Sara Peters contributed this post to the blog in the theme of enriching our lives by living more sustainably.
It is November 29 and nine days ago I checked the battery voltage for our mini-grid solar power system and AHHHHH!, it was LOW. After running around to the four other houses that are affected when we shut off our system, I switched the inverter off. The weather forecast promised sun in just two short days. We would be back into a voltage range for limited use of lights and computers in no time! Forecasts are educated guesses and no matter how educated the guess, it can still be wrong.
We had no power the first few days and then turned the inverter on for limited use of computers and internet for two hours a day. Limiting ourselves these ways and a minor input of watts even on gray days helped bring our battery voltage out of the danger zone and keep it out. And on the ninth day the sun is shining!
One might not think folks at an ecovillage would be very computer reliant. Well you haven’t been to Dancing Rabbit in the last few years. I am guessing here, but likely close to half of our group decisions are made via email. If you want to be in the know about what events are happening, checking email daily or even multiple times a day is the thing to do. Like much of the broader society, folks here connect with friends and family and keep up with current events via email, facebook, twitter, online news sources, etc. In fact, regular facebook users in our midst know far more about what others here are up to than a comparative Luddite like myself can discover from just chatting with folk on the path.
So when the available power gets low, what do a bunch of internet addicted ecovillagers do? First, we panic. How will we get our work done? (some of us earn our income via the internet.) Committee work can come to a standstill with no way to send out proposals and no one able to respond to them. And what will some of us do without regular twitter updates on the Occupy Movement?! Then, we light candles, open those books we have been meaning to read, visit with our neighbors, play games and put puzzles together. People host events with acoustic music or gather for low power use events like listening to podcasts and discussion after. We commune with each other.
Living with an off-grid solar power system can mean some inconveniences at times. It can mean examining, somewhat uncomfortably, how we use technology. It helps open our eyes to unhealthy patterns and gives us renewed appreciation for living in community. It shows us how rich and full life can be without twitter (gasp!).

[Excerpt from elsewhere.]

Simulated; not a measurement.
{"property": "binding energies and charge levels of a defect pair", "host": "β-Ga₂O₃", "formula": "Ga2O3", "space_group": "C2/m", "defect": "In on a site of Ga next to In on a site of Ga", "symbol": "In_Ga–In_Ga", "method": "The defects' values and the gaps are calculated by DFT, and not measured. The main ones are the hybrid HSE06's, with PBE0's and r²SCAN's beside them where those were obtained. The program is the DFT code, a plane-wave PAW code, at 420 eV, with one mean-value k-point in each supercell. In every functional the cell is held at r²SCAN's lattice, and the host's sites and the distances between them are r²SCAN's. At each charge r²SCAN relaxed many starts in the small cell (sites, bonds made or broken, spins and random moves), and the best of those in the main cell. HSE06 then relaxed the best few at the charges that might be stable, with further starts where a carrier might settle on one atom. PBE0, whose gap is wider, relaxed HSE06's lowest states again. Charged cells have Kumagai and Oba's correction (Phys. Rev. B 89, 195205), by our own code, with the static permittivity. Band edges are the perfect crystal's in the same functional, a hybrid's from a coarse mesh plus r²SCAN's change to a fine one, and they aren't shifted to the measured gap. As a check of the size, r²SCAN's lowest structures were relaxed again in the large cell. There is no spin–orbit coupling, dispersion term or vibrational energy. Each run's spin is collinear and fixed. Open shells with no net spin were tried only on dangling bonds in a covalent crystal, or where some moments had turned over by themselves. Holes on separate anions were mostly tried only with parallel spins, so their net spin is undecided.", "known_error": "Against 60 measured levels of pairs, most of them in Si and none a deep one in an oxide, this method's HSE06 missed by 0.09 eV on average and by at most 0.42, so close levels or spins may be in the wrong order, and 14 of the 60 came out metastable or at or beyond a band's edge. Against 18 measured binding energies HSE06 missed by 0.21 eV on average and by at most 0.74, nearly always binding too strongly. Other functionals' values weren't checked against measurements. Levels in wide-gap oxides and nitrides are probably less sure, since they move with the share of exact exchange. The large cell moved about 95% of r²SCAN's levels and bindings by 0.09 eV or less, though it tends to move a layered host's further. Searching 61 defects again, with three times the random moves, found a lower state in HSE06 for 5 of them, by 0.2 to 0.5 eV, and at 7 of 183 stable charges.", "definitions": "The two parts are nearest neighbours of their kinds of site, and an interstitial lies beside its partner or on an atom beside it. A binding energy is the separate parts' energy less the pair's, so it's positive where they attract. At a fixed charge the parts share it in the cheapest way that their counted states allow, which may leave a hole (h⁺) or an electron (e⁻) to the crystal. At a given Fermi level each has its own stable charge, and electrons come and go at that level. A neutral defect is the lowest of its neutral state and its charged ones with their carriers given to the crystal, at the band's edge or self-trapped. Each charge has the lowest sites, shape and spin that were found for it, so a level may join states on unlike sites. Levels are thermodynamic. Stable charges, structures and unlabelled values are HSE06's. A level at or just beyond an edge is of a localised state, and may lie inside the real gap, above all where HSE06's is too narrow. Another functional's values are for the same charges, from its own valence band, and may lie outside its own gap. They're left out where no such state was obtained in it, or its lowest isn't counted. A state isn't counted if a carrier has over 30% of its weight spread on the far half of the atoms, so shallow, hydrogen-like levels are missing, and such a donor or acceptor shows as charged across the gap. Nor is one in which the host breaks down at an extreme charge, by joining its anions with more holes than the parts bring or by further atoms leaving their sites, though most that have a milder charge's shape do count, as do most pairs with v_O at +2. Such states weren't searched in full. A state's energy is its cell's less the perfect cell's, with its electrons exchanged at the valence band's top and no reservoir for its atoms. Its nearest atoms are in Å from its middle. An atom's moment is the spin in its share of the cell, which can be a neighbour's dangling bond's. A small v is a vacancy.", "band_gap_eV": {"HSE06": 4.18, "PBE0": 4.9, "r2SCAN": 3.03}, "binding_energies": {"at_fixed_charge": [{"reaction": "In_Ga(0) + In_Ga(0) → In_Ga–In_Ga(0)", "binding_eV": {"HSE06": 0.01, "PBE0": 0.01, "r2SCAN": 0.01, "r2SCAN_in_the_large_cell": 0.02}}], "by_fermi_level_in_HSE06": [{"fermi_level": "the host's own trapped hole's", "reaction": "In_Ga(0) + In_Ga(0) → In_Ga–In_Ga(0)", "binding_eV": {"HSE06": 0.01}}, {"fermi_level": "mid-gap", "reaction": "In_Ga(0) + In_Ga(0) → In_Ga–In_Ga(0)", "binding_eV": {"HSE06": 0.01}}, {"fermi_level": "the conduction band's bottom", "reaction": "In_Ga(0) + In_Ga(0) → In_Ga–In_Ga(0)", "binding_eV": {"HSE06": 0.01}}], "between_neutral_defects_in_HSE06": {"binding_eV": {"HSE06": 0.01}, "with_their_carriers_in_the_crystal": []}}, "stable_charges_in_HSE06": [0], "charge_transition_levels": [], "parts_alone": {"In_Ga": {"stable_charges_in_HSE06": [0], "charge_transition_levels": []}}, "states": [{"method": "HSE06", "charge": 0, "stable_for_fermi_levels_eV": [0.0, 4.18], "net_spin_μB": 0, "structure": "One In lies on a 6-fold site of Ga, with 6 O at 2.07 to 2.21 Å. One In lies on a 6-fold site of Ga, with 6 O at 2.07 to 2.21 Å. Those two atoms are 3.22 Å apart.", "energy_eV": {"HSE06": -3634.326}, "of_which_Kumagai_Oba_correction_eV": 0, "nearest_atoms": ["In -0.89 -0.77 -1.09", "In 0.89 0.77 1.09", "O 2.93 0.76 1.43", "O -2.93 -0.76 -1.43", "O -0.48 -2.44 -2.28", "O 0.48 2.44 2.28", "O 0.47 -0.91 2.28", "O -0.47 0.91 -2.28", "O -1.12 0.86 0.35", "O 1.12 -0.86 -0.35", "O -1.02 -2.39 0.40", "O 1.02 2.39 -0.40"], "next_state_found": {"method": "HSE06", "higher_by_eV": {"HSE06": 0.06}, "net_spin_μB": 0, "structure": "One In lies on a 6-fold site of Ga, with 6 O at 2.08 to 2.19 Å. One In lies on a 6-fold site of Ga, with 6 O at 2.08 to 2.19 Å. Those two atoms are 3.13 Å apart."}}], "search": {"charges_tried": [-2, -1, 0, 1], "r2SCAN_relaxations_in_the_small_cell": 227, "r2SCAN_relaxations_in_the_main_cell": 12, "HSE06_relaxations": 8}, "host_crystal": {"lattice": "relaxed in r²SCAN", "primitive_cell_Å": ["0.0000 3.0389 0.0000", "-1.3883 0.0000 5.6397", "6.1273 -1.5195 0.0024"], "atoms_Å": ["Ga 0.7000 0.0000 1.6630", "Ga 4.0390 1.5195 3.9792", "Ga 3.9246 0.0000 1.0480", "Ga 0.8144 1.5195 4.5941", "O 1.1667 0.0000 3.4363", "O 3.5723 1.5195 2.2059", "O 2.0360 0.0000 0.3591", "O 2.7030 1.5195 5.2830", "O 5.0319 0.0000 4.2674", "O -0.2929 1.5195 1.3748"], "static_permittivity_in_r2SCAN_xx_yy_zz": [10.2, 10.4, 12.2], "supercells": {"small": {"atoms": 80, "nearest_image_Å": 9.5}, "main": {"atoms": 170, "nearest_image_Å": 12.6, "matrix": [[-2, -2, -1], [-4, 1, 0], [1, -1, -2]], "k_point": [0.23, -0.188, -0.083]}, "large": {"atoms": 340, "nearest_image_Å": 16.3}}}, "notes_on_the_results": {"notes_with_values_in_HSE06_unless_they_name_another_method": ["In HSE06 the host traps a hole by itself, 0.24 eV from the band's edge, so a further one that a defect holds no more than 0.05 eV deeper isn't counted."]}, "run_times": ["search of many r²SCAN relaxations, four at a time, in the small cell, 5 runs (80 atoms): 767 to 1,045 s each on 16 vCPUs (AMD EPYC).", "r²SCAN relaxation, in the main cell, 13 runs: 52 to 224 s each on 8 vCPUs (AMD EPYC, Intel Xeon).", "HSE06 band edges, in the primitive cell (10 atoms): 16 s on 32 vCPUs (AMD EPYC).", "r²SCAN band edges, in the primitive cell, 2 runs (10 atoms): 4 to 44 s each on 32 vCPUs (AMD EPYC).", "HSE06 relaxation, in the main cell, 9 runs: 6 to 25 s each on one H100.", "r²SCAN relaxation, in the large cell: 58 s on 32 vCPUs (AMD EPYC).", "r²SCAN relaxation, in the large cell, 2 runs: 6 to 9 s each on one H100.", "PBE0 relaxation, in the main cell, 3 runs: 6 to 14 s each on one H100.", "PBE0 band edges, in the primitive cell (10 atoms): 13 s on 32 vCPUs (AMD EPYC)."]}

NOTE: Change is in our midst. Better Energy for Dancing Rabbit (BEDR), a grid-inter-tie, alternative power cooperative serving Dancing Rabbit Ecovillage, has come online. Several buildings including our common house now have far more regularly reliable power. Many buildings still maintain off-grid systems. As our access to regularly available electricity shifts, so too will our culture and our opportunities to re-learn what it is like to be without. I wonder what that will be like?